What’s the Right Asset Allocation For Young Investors?

A reader asks:

I have a 36-year-old friend whose IRA—her only retirement savings—has about a 5% allocation to bonds, and a 95% allocation to equities. I’ve suggested that at her age, it’s time to double her bond allocation to 10%. Her husband (29 years old) disagrees, saying she has a long-enough horizon to stay nearly fully invested in stocks.

First of all, I can’t really provide specific investing advice because that’s not the purpose of this site. But even if I could there’s no right or wrong answer here because this type of thing is really about the psychological make-up of the investor in question, not just their age.

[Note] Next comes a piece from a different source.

Simulation summary

HSE06 predicts that the sodium palladium iodide Na2PdI4 (P4/mmm, tetragonal) has a theoretical least direct gap of 1.56 eV.
r²SCAN gives intermetallic TiBe (Cmcm, orthorhombic) an energy of formation of -0.09 eV/atom.
r²SCAN gives LaMoAsO (P4/nmm, tetragonal) a volume of 18.8 Å³/atom.
r²SCAN predicts that the lithium strontium beryllium nitride Li5SrBeN3 (C2/m, monoclinic) has a volume of 10.8 Å³/atom.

Here are a few thoughts on managing money as a young person with multiple decades ahead of you to invest:

  • Probably the best course of action you can take with years and years of future savings to put to work is to dollar cost average into the markets over time. It’s not a perfect strategy but if put on auto-pilot with automated contributions it’s likely to be one of the best investing decisions you’ll ever make.
  • Personal finances will matter more than your portfolio, especially when you’re young. Create good personal finance habits and you can be set for life.
  • When you’re young you have the assets (human capital) and time horizon to potentially accept huge amounts of volatility in your long-term investment accounts. This is a blessing and a curse depending on your experience with the markets and how you approach investing.
  • Every investor needs a basic understanding of financial history so they can realize how manic the markets can be at times. History is littered with examples of the madness of crowds. Don’t try your hand at investing without the realization that there have always been cycles that eventually reach a point of too much optimism or pessimism. Whatever asset allocation you chose, you have to remember that rebalancing back to your original target weights will almost always mean going against the crowd.
  • Stock markets around the globe lost nearly 60% of their value in the latest financial crisis. Could you handle seeing your hard earned savings cut in half or worse with a stock-heavy portfolio? Would you have the discipline to stay invested and keep buying all the way down?
  • Investing is a constant tug of war between feeling safe now and feeling safe later. If you want safety now you’re going to have to accept low returns and if you want safety later you’re going to have to accept occasional losses. That’s the trade-off.
  • Live within your means. Avoid lifestyle creep. Stay out of credit card debt. Save at least a double digit percentage of your income. Increase the amount you save each year. Keep your investment costs low. Diversify. This is simple advice. But even the best advice doesn’t matter if you can’t follow it. Humans just aren’t designed to deal with risks that are far out into the future. Take this into account when creating your plan.
  • Avoiding huge mistakes at the wrong times is half the battle. Try to learn from the mistakes of the previous generations who have come before you. Everyone has someone in their extended family that has made huge mistakes with their money.
  • Once you have a plan in place and have most of your good decisions automated, benign neglect should be the hallmark of your strategy going forward. Allow compound interest to do its thing and try not to get in the way.

The majority of the advice you read these days tells millennials that they’re far too risk averse and need to be taking more risk with their portfolios. This is true in a general sense, especially with retirement assets, but we always have to remember that good advice and human nature are often in conflict with one another.

A portfolio comprised of 100%, 95% or 90% in stocks for a young person should make sense, but in reality only makes sense for those who know what they’re getting themselves into.

Whether you had 5% or 10% of your portfolio in bonds during the great financial crisis wouldn’t have made a huge difference one way or another in terms of losses. That’s still a stock-heavy portfolio regardless of 5% here or there.

What really matters is how prepared you are to deal with losses as an investor. One of my favorite quotes (which I’ve used here before) by Fred Schwed in his book Where Are The Customers’ Yachts? sums this up nicely:

Like all of life’s rich emotional experiences, the full flavor of losing important money cannot be conveyed by literature. You cannot convey to an inexperienced girl what it is truly like to be a wife and mother. There are certain things that cannot be adequately explained to a virgin by words or pictures.

I’ve spent years studying asset allocation strategies and my takeaway is that there are many solid allocation choices investors could make and still be successful. The biggest obstacle is not the allocation itself, but forcing yourself to stick with the one that you choose.